Chapter 5 Aggregating data: sum

5.1 Intro

A common task is aggregating multiple variables (columns in a dataset) into one new variable (column). For example, you may want to compute the sum of the items of a questionnaire.

Note that when creating new variable names, it is important to follow the convention for variable names (see section (software-basics-file-and-variable-name-conventions)).

5.1.1 Example dataset

This example uses the Rosetta Stats example dataset “pp15” (see Chapter 1 for information about the datasets and Chapter 3 for an explanation of how to load datasets).

5.1.2 Variable(s)

From this dataset, this example uses variables highDose_AttGeneral_good, highDose_AttGeneral_prettig, highDose_AttGeneral_slim, highDose_AttGeneral_gezond & highDose_AttGeneral_spannend.

We will aggregate these into the variable highDose_attitude_sum.

5.2 Input: jamovi

In the “Data” tab, click the “Compute” button as shown in Figure 5.1.

Figure 5.1: Aggregating in jamovi: opening Compute menu

Type in the new variable name in the text field at the top, labelled “COMPUTED VARIABLE”. Then click the function button, marked \(f_x\), select the SUM function from the box labelled “Functions”, and double click all variables for which you want the sum in the box labelled “Variables”, while typing a comma in between each variable name as shown in Figure 5.2.

Figure 5.2: Aggregating in jamovi: using the function menu to specify a computation

Alternatively, you can type the function name and list of variables directly without using the function (\(f_x\)) dialog as shown in Figure 5.3.

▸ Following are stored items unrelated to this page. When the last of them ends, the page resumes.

{"compound": "anhydrous magnesium sulfate", "space_group": "I-4", "method": "DFT (PBEsol)", "computed widest gap near the Fermi level [eV]": 5.668, "computed gap between filled and empty levels [eV]": 5.668}
{"compound": "InGaSb2", "space_group": "Pmn21", "system": "Al substituting for In (site 2 of 2), 1 in 8", "method": "DFT (r2SCAN)", "substitution energy [eV]": -0.04}
{"compound": "Ta4MoS3Se7", "space_group": "Cm", "system": "Sb substituting for S (site 1 of 3), 1 in 9", "method": "r2SCAN+D3(BJ)", "substitution energy [eV]": 2.74}
{"compound": "Ru9Ir7", "space_group": "P3m1", "system": "Pd atom occupying a Ru lattice site (site 7 of 9), 3.7% Pd doping", "method": "DFT (r2SCAN)", "density of states within about 0.4 eV of the Fermi level [states/eV per atom]": 0.917}
{"compound": "Ir2NiCu2Al5(010) surface", "space_group": "Amm2", "system": "4.2 Å thick film", "method": "MACE-MPA-0 (machine-learned potential)", "surface energy [J/m²]": 1.47}
{"compound": "SrAg2GeSi(100) surface", "space_group": "I4mm", "system": "6.6 Å thick film", "method": "hybrid DFT (HSE06)", "density of states within about 0.2 eV of the Fermi level [states/eV per atom]": 0.268}
{"compound": "TiIrAu(100) surface", "space_group": "C2/m", "system": "17.4 Å thick film", "method": "r2SCAN+SOC", "work function [eV]": 4.81}
{"compound": "Sr5Pb3O8", "space_group": "Imm2", "method": "vdW-DF-C09", "remark": "doubtful: it includes the strain energy of another functional's geometry", "energy of formation [eV per atom]": -2.41}
{"compound": "Ta2MoSi2C5", "space_group": "P3m1", "system": "neutral Si vacancy (site 2 of 2), relative to the pure elements, supercell of 40 atoms", "method": "MACE-MPA-0 (machine-learned potential)", "defect formation energy [eV]": 3.79}
{"compound": "Rb2MnF5", "space_group": "P4/mmm", "system": "Pb atom occupying a Mn lattice site, 1/4 substitution", "method": "hybrid DFT (HSE06)", "substitution energy [eV]": 4.14}
{"compound": "ScSi2TaO8", "space_group": "I-4m2", "method": "DFT (PBEsol)", "bulk modulus [GPa]": 232}
{"compound": "La2Pd3AuSb4", "space_group": "C222", "system": "Pb substituting for Sb (site 2 of 3), 1 in 12", "method": "DFT (PBEsol)", "substitution energy [eV]": 0.56}
{"compound": "HfMn2P2(100) surface", "space_group": "I4/mmm", "system": "7.6 Å thick film", "method": "PBEsol+DMFT", "largest lasting moment of a d shell in the paramagnet [μB]": 2.710, "largest instantaneous moment of a d shell [μB]": 3.071}
{"compound": "PtPd2Ni5Si4", "space_group": "Pm", "system": "As atom occupying a Si lattice site (next to 5 Ni, 2 Pd and 2 Pt), 1/8 substitution", "method": "r2SCAN+SOC", "density of states within about 0.4 eV of the Fermi level [states/eV per atom]": 0.236}
{"compound": "hafnon (hafnium(IV) silicate)", "system": "Re atom occupying a Si lattice site, 25% Re doping", "method": "WC", "net spin moment of the cell [μB]": 3, "largest spin moment on one atom [μB]": 1.974}
{"compound": "Nb2CrMn(110) surface", "space_group": "Fm-3m", "system": "4.3 Å thick film", "method": "MGGAC", "net moment [μB per atom]": 0.95}
{"compound": "CaPtAl(100) surface", "space_group": "Pnma", "system": "10.6 Å thick film", "method": "HSEsol", "remark": "doubtful", "density of states within about 0.2 eV of the Fermi level [states/eV per atom]": 0.476}
{"compound": "CoPdSi", "space_group": "P4/nmm", "system": "(100) surface, 3.5 Å film", "method": "hybrid DFT (HSE06)", "net moment [μB per atom]": 0.60}
{"compound": "Pb4SnS5", "space_group": "C2/m", "system": "neutral Pb vacancy (site 1 of 2), 30-atom simulation cell", "method": "r2SCAN0", "computed widest gap near the Fermi level [eV]": 1.575, "computed gap between filled and empty levels [eV]": 1.575, "experiment": "undoped Pb0.8Sn0.2S (alloy, Pnma): band gap 1.22 eV (295 K, diffuse reflectance)"}
{"compound": "CaYAgS3(100) surface", "space_group": "P21/m", "system": "7.3 Å thick film", "method": "hybrid DFT (HSE06)", "computed smallest direct gap [eV]": 1.641}
{"compound": "BaIr2As2(101) surface", "space_group": "I4/mmm", "system": "15.4 Å thick film", "method": "BEEF-vdW", "density of states within about 0.2 eV of the Fermi level [states/eV per atom]": 0.404}
{"compound": "TlHgInBrCl5", "space_group": "P1", "method": "DFT (r2SCAN)", "volume [Å³ per atom]": 31.5}
{"compound": "ScZn2(11-20) surface", "space_group": "P6/mmm", "system": "4.3 Å thick film", "method": "hybrid DFT (HSE06)", "density of states within about 0.2 eV of the Fermi level [states/eV per atom]": 0.699}
{"compound": "V2CrPd", "space_group": "Ama2", "method": "DFT (PBEsol)", "mean distance from V to its 14 nearest neighbours [Å]": 2.739}
{"compound": "Nb2WMo", "space_group": "F-43m", "method": "SevenNet-0 (machine-learned potential)", "bulk modulus [GPa]": 246}
{"compound": "NaMg2AlS4", "space_group": "I-42m", "system": "Si atom occupying an Al lattice site, 1/8 substitution", "method": "DFT (PBEsol)", "remark": "doubtful: the moment doesn't fit the electron count, so bands are partly filled on this k-mesh", "net spin moment of the cell [μB]": 0.750, "largest spin moment on one atom [μB]": 0.167}
{"compound": "L12 FePt3", "space_group": "Pm-3m", "system": "Li atom occupying a Pt lattice site, 1/24 substitution", "method": "PBEsol+DMFT", "remark": "not the ground state", "largest lasting moment of a d shell in the paramagnet [μB]": 2.871, "largest instantaneous moment of a d shell [μB]": 3.019}
{"compound": "La3Se2S", "space_group": "P-3m1", "system": "neutral Se self-interstitial, relative to the pure elements, supercell of 24 atoms", "method": "vdW-DF3-opt2", "remark": "doubtful: it includes the strain energy of another functional's geometry", "defect formation energy [eV]": 0.25}
{"compound": "ordered Hf0.5Ti0.5S2", "space_group": "C2/m", "method": "HISS", "remark": "doubtful", "mean electron mass [electron masses]": 0.63}
{"compound": "W3RuIr2", "space_group": "P4/mmm", "system": "(101) surface, 10.7 Å film", "method": "DFT-LDA", "density of states within about 0.2 eV of the Fermi level [states/eV per atom]": 0.863}
{"compound": "Ba6NO3F2(010) surface", "space_group": "C2/m", "system": "11.7 Å thick film", "method": "vdW-DF3-opt2", "remark": "doubtful: it includes the strain energy of another functional's geometry", "surface energy [J/m²]": 0.49}
{"compound": "Pt2TeSCl4", "space_group": "P1", "method": "vdW-DF2", "remark": "doubtful", "mean electron mass [electron masses]": 1.12}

Figure 5.3: Aggregating in jamovi: directly typing in a computation

5.3 Input: R

In R, there are roughly three approaches. Many analyses can be done with base R without installing additional packages. The rosetta package accompanies this book and aims to provide output similar to jamovi and SPSS with simple commands. Finally, the tidyverse is a popular collection of packages that try to work together consistently but implement a different underlying logic that base R (and so, the rosetta package).

5.3.1 R: base R

dat$highdose_attitude <-
  colSums(
    dat[
      ,
      c(
        'highDose_AttGeneral_good',
        'highDose_AttGeneral_prettig',
        'highDose_AttGeneral_slim',
        'highDose_AttGeneral_gezond',
        'highDose_AttGeneral_spannend'
      )
    ]
  );

5.3.2 R: rosetta

dat$highdose_attitude <-
  rosetta::sums(
    data = dat,
    'highDose_AttGeneral_good',
    'highDose_AttGeneral_prettig',
    'highDose_AttGeneral_slim',
    'highDose_AttGeneral_gezond',
    'highDose_AttGeneral_spannend'
  );

5.4 Input: SPSS

For SPSS, there are two approaches: using the Graphical User Interface (GUI) or specify an analysis script, which in SPSS are called “syntax”.

5.4.1 SPSS: GUI

First activate the dat dataset (see 2.4.1).

Figure 5.4: A screenshot placeholder

5.4.2 SPSS: Syntax

COMPUTE highdose_attitude =
  SUM(
    highDose_AttGeneral_good,
    highDose_AttGeneral_prettig,
    highDose_AttGeneral_slim,
    highDose_AttGeneral_gezond,
    highDose_AttGeneral_spannend
  ).

5.5 Output

Aggregating variables is not an analysis, and as such, does not produce output. You can inspect the newly created variable to ensure it has been created properly.